The myth of “left bias” in the media

The following is a shortened version of an article published by Medialens on June 27, criticising the BBC’s recent report on impartiality at the Corporation:

Mainstream media discussions of media balance are limited to a single question: is the media too critical of powerful interests?

Earlier this month, the press described how an internal BBC report had revealed that the organisation was guilty of “institutional left-wing bias” and “being anti American”.

Senior BBC managers and journalists were happy to agree. Broadcaster Andrew Marr responded by noting that the BBC is a publicly funded organisation with an abnormally large proportion of younger people, people of ethnic minorities and almost certainly of gay people, compared with the population at large”. All this, he said, “creates an innate liberal bias inside the BBC”.

Of course words like “liberal” and Left-wing” can mean pretty much what you want them to mean. But the fact is that the BBC consistently presents the perspective of government and business as commonsensical, and rarely feels the need to offer any kind of balance.

Blair shares Marr’s views on journalism. In a recent speech at Reuters’ headquarters in London, Blair condemned “the increasingly shrill tenor of the traditional media”. The problem, he observed, is that it is not enough for journalists to expose the errors of public figures: “It has to be venal. Conspiratorial.” Blair claimed: “The damage saps the country’s confidence and self-belief; it undermines its assessment of itself, its institutions; and above all, it reduces our capacity to take the right decision, in the right spirit for our future.”

This analysis of journalism surfaces every three or four years and always focuses on the alleged aggressive nature of the media.

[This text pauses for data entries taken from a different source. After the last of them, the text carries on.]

Estimates, from a fitted model

Each compound, then its ML-estimated Debye temperature [K]
AuGeV 260
LaGePd 235
Dy₃Tl₅ 149
LaCoSb₂ 277
Mn₂SnCu 288
KTiCuTe₃ 169
Ba18H2NO2Cl2F5 152
Zr₂Ni₀.₆₄Fe₀.₃₆ 228
Si2P2S 415
KAu(MoO4)2 240
Ga2SiO5 603
Pt₄Pd₇In₆ 226
TbHfAs₂Se₂ 273
As₄.₃₅P₀.₆₅Sn₃ 235
KCaBi 189
GaAlNiO₄ 629
Gd2N3 (I-43d) 371
CaMg₂Sb 309
La₀.₉Er₀.₁Ga₂Ir₃ 329
Li₀.₈₈Nb₃O₀.₂₄N₃.₇₆ 528
TlZn2S2 198
Ca₃NiN₂O 457
La₆MgBi₁₅ 148
In₂.₄₂Bi₂₃.₅₈Se₃₈ 170
LaCo4Si2Rh 385
Fe2.508Mo0.132GeTe2 225
Fe₀.₂₁Co₀.₇₉As₂ 450
cubic ZrSiAl (F4̄3m, cubic) 487
HfPt₂ 243
K₃NaCr₁.₈Mn₀.₂O₈ 309
CdCuSc₄ 309
Cu₃NaO₁₂Rh₄ 482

Writing in The Guardian in April 1996, James Fallows, then Washington editor of the Atlantic Monthly, described “how the media undermines American democracy”. The problem, Fallows argued, was that the media forever portrayed public life in America “as a race to the bottom”. The emphasis was forever on “what is going wrong”.

In 2004, former New Statesman political editor John Lloyd condemned constant journalistic “aggression” and “suspicion”. And senior Guardian journalist Martin Kettle agreed, lamenting the “strident and confrontational press becoming yet more strident and confrontational”.

Mainstream taboo

But in fact, there is a second question: is the corporate media biased in favour of big business of which it is a part? This is one of the great mainstream taboos and is essentially never discussed.

Last year, John Pilger presented a more sobering picture to an audience at Columbia University in New York. He said: “If we journalists are ever to reclaim the honour of our craft, we need to understand, at least, the historic task that great power assigns us. This is to ’soften-up’ the public for rapacious attack on countries that are no threat to us.”

This is the true role journalists so often perform, Pilger explained, and it is achieved by their dehumanising the official enemy by talking of “regime change” in Iran “as if that country were an abstraction, not a society”; by legitimising the invasion of Iraq; by erasing Palestine’s historic injustice.

On June 18, Newsnight journalist Gavin Esler observed on the BBC website: “the schism between Gaza and the West Bank leaves Israel with the unpalatable possibility of a kind of ‘three state’ solution – two hostile Palestinian entities on its borders.”

A regular poster on the Medialens message board exposed this outrageous distortion. The message read: “At this very moment, irrespective of imaginary scenarios, Israel is actually in Palestinian borders, occupying it illegally and creating facts on the ground in its ever expanding illegal settlement building! Isn’t it Palestine that has a hostile Israeli entity on and in its borders?”